Joy of creating tools and how to pages in the company
Being in a remote location, where 99% of the colleagues are residing in different country meant much of the learning had to happen using resources online.
Where I learned so much and am continuing to learn were the internal wiki pages that were freely created for knowledge transfers and management. After a while I had a list of people I admired deeply whom I have never met in the company and have 0 work relations but just for the content they put out on that internal platform.
I even started following a few, searching for the recent updates they made in random pages and learned so much over time.
Eventually, I started contributing too.
- A one-pager when I couldn’t find a simple “how-to”

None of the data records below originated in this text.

Simulation summary

Crystal & Space group & System & Functional & Remark & Result \\
\hline
bare W(100) slab & - & one impact of a neutral 15 eV He atom, normal incidence, impact parameters 1.08 Å to top-layer W and 1.44 Å to W at depth 1.5 Å, slab at 0 K, depth measured from the topmost host atom, positive inward & r2SCAN molecular dynamics & one trajectory, not a mean & kinetic energy (KE) of the substrate atoms at a simulation time of 16.4 fs 0.23 eV; kinetic energy (KE) of the substrate atoms at a simulation time of 19.9 fs 0.41 eV; kinetic energy (KE) of the substrate atoms at a simulation time of 28.6 fs 1.53 eV; kinetic energy (KE) of the substrate atoms at a simulation time of 32.7 fs 2.25 eV; kinetic energy (KE) of the substrate atoms at a simulation time of 41.2 fs 2.17 eV; kinetic energy (KE) of the substrate atoms at a simulation time of 46.5 fs 1.97 eV \\
Al$_2$Cu & I4/mcm & freestanding (110) thin film (t = 0.99 nm), 9-layer slab, Al-terminated on both sides, outermost Al–Al interlayer spacing 1.35 Å before relaxation, transport along [001] at 300 K & PBEsol on rescaled r2SCAN geometries & not checked against measurements & width-normalized ballistic conductance 11.9 G₀/nm; Sharvin conductance per unit cross section G$_{Sh}$/A 0.926 ×10¹⁵ S/m²; Sharvin conductance per unit area relative to the bulk value 0.810; σ/σ$_{bulk}$ (same constant τ) 0.600 \\
BeRh & Pm$\bar{3}$m & monocrystalline with (111) top facet, current flow in the plane of that facet and normal to [10$\bar{1}$], zero surface specularity & r2SCAN + a Boltzmann size-effect model & not checked against measurements; its bulk resistivity comes from a calculation that missed its lab check & ρ$_{film}$ (5 nm, 295 K) 11.5 μΩ cm; ρ$_{film}$ (10 nm, 295 K) 8.80 μΩ cm; ρ$_{film}$ (20 nm, 295 K) 7.33 μΩ cm \\
reaction AlH2(Cp)* → AlH2* + (Cp)* on Al/Rh-terminated RhAl(110) & - & - & rev-vdW-DF2 & this method puts whole depositions too far uphill & energy change of the surface reaction, each species adsorbed on its own 0.14 eV \\
loss of one H atom from adsorbed HCOOH to the Ru(0001) surface, leaving HCOO* and H* & - & - & rev-vdW-DF2 & - & oxygen-hydrogen distance in the activated complex (bond being broken) 1.45 Å; ν‡ (magnitude of the imaginary frequency, fixed slab) 834 cm⁻¹; net QTAIM charge on the adsorbate in the transition state -0.45 e; ZPE correction to the forward barrier -0.20 eV \\
hydrogen-terminated Si(001)-2×1 surface & - & reaction SnCl2(g) + H* → SnHCl2* (insertion in a surface bond) at a surface Ge atom next to Si, A$_{cell}$ = 2.36 nm² & transition-state theory on RPBE//r2SCAN+rVV10 & not checked against measurements & log10 reaction rate (s⁻¹ per free site, from the gas, 1 Torr, 400 °C) -10.7; log10 reaction rate (s⁻¹ per free site, from the gas, 1 Torr, 600 °C) -7.8; log10 reaction rate (s⁻¹ per free site, from the gas, 1 Torr, 800 °C) -6.0; log10 reaction rate (s⁻¹ per free site, from the gas, 1 Torr, 1000 °C) -4.7 \\
YSi & Cmcm & native Y interstitial & r2SCAN + transition-state theory with r2SCAN vibrations & this method missed its lab check on diffusion in compounds & lg D of the migrating defect in the [001] direction (c axis), D in cm² s⁻¹, 300 °C -12.2 \\
6-atom Al cluster on CH$_3$-terminated Si(111), with one CH$_3$ per top-layer Si atom & - & adsorbed without reacting with the surface & r2SCAN+rVV10 & this method missed its lab check & energy of the heaped or upright form less the flat-lying form -0.88 eV \\
amorphous In-Ga-Zn-O (In:Ga:Zn = 4:1:1) & - & O atom (of a hydroxyl; neighbours In at 2.12 Å (which has 6 O), In at 2.12 Å (5 O), In at 2.38 Å (6 O); H at 0.978 Å; 0.98 Å from the defect) at interstitial H (charge +1; as a hydroxyl; nearest metals In at 2.3 Å, In at 2.6 Å, Zn at 2.6 Å, In at 2.6 Å and In at 2.8 Å), spectral broadening 1 eV, measured ZnO peak used as the energy calibration standard & r2SCAN with half a core hole & such values missed their lab check; a learned potential made the glass & onset energy of the oxygen K-edge NEXAFS spectrum at the 0.25 Mb level 533.35 eV; center of gravity of the O K-edge absorption from 528 to 548 eV 540.08 eV; energy of the 1st of 2 peaks in the oxygen K-edge X-ray absorption spectrum 535.5 eV; O K-edge absorption peak energy (2nd of 2 peaks) 541.3 eV \\
SiC & P6$_3$mc & 4H polytype, [10$\bar{1}$0] uniaxial tension, all other stress components zero & r2SCAN & - & length of the most stretched Si–C bond at 12.5% tensile strain 2.082 Å; length of the most stretched Si–C bond at 15% tensile strain 2.143 Å; length of the most stretched Si–C bond at 17.5% tensile strain 2.224 Å; length of the most stretched Si–C bond at 18.8% tensile strain 2.270 Å; length of the most stretched Si–C bond at 20% tensile strain 2.328 Å \\
the reaction CH2C(CH)CH2* → CH2CCH2* + CH* on Al/Ir-terminated IrAl(110) & - & - & r2SCAN+rVV10//rev-vdW-DF2 & the same calculation in rev-vdW-DF2 missed its lab check & E$_{TS}$ − E$_{IS}$, with the adsorbed reactant as initial state 0.63 eV \\
Ge(100)-(2×1), with one H on each dimer atom & - & reaction Ge-H* + SnCl4 → Ge-Cl* + SnHCl3, 1.28 nm² cell, gas at 10 Pa & transition-state theory on r2SCAN+rVV10 & this method missed its lab check on sticking probabilities & Arrhenius activation energy at 250 °C, relative to the adsorbed state 0.85 eV; log10 of the prefactor of the reaction from the adsorbed state in s⁻¹ at 250 °C 12.3; log10[k(250 °C)/s⁻¹] for the adsorbed precursor state reacting 4.1; log10(k$_{rev}$/s⁻¹) at 250 °C 4.4; log10 of the reaction probability per impingement at T = 250 °C -8.6 \\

- Notes on tricky customer escalations and the tools I used
- Little blogs about problems solved
A pattern had set in.
Being technical point of escalation for customers meant I had abundant opportunities to deal with rather complicated issue of a specific customer.
I would either blog about the issue or create/ list the tools that helped me work with the issue.
Then continue to put it out there.
Nobody asked me to do it. It was just…fun.
And I found the joy strangely familiar, reminded me how much fun it was I first started teaching English to Korean students in Shanghai, which led to creating a series of youtube videos on how to learn foreign languages.
24yr old, 5 langugage polyglot tips
Now work has become a new platform for me to indulge in the same joy of learning and creating content.
The most surprising part?
The pages I put out started connecting me with colleagues worldwide—people I’d never otherwise cross paths with—leading to more collaboration and more interesting work together.
🌍 Knowledge sharing doesn’t just transfer skills. It builds invisible bridges.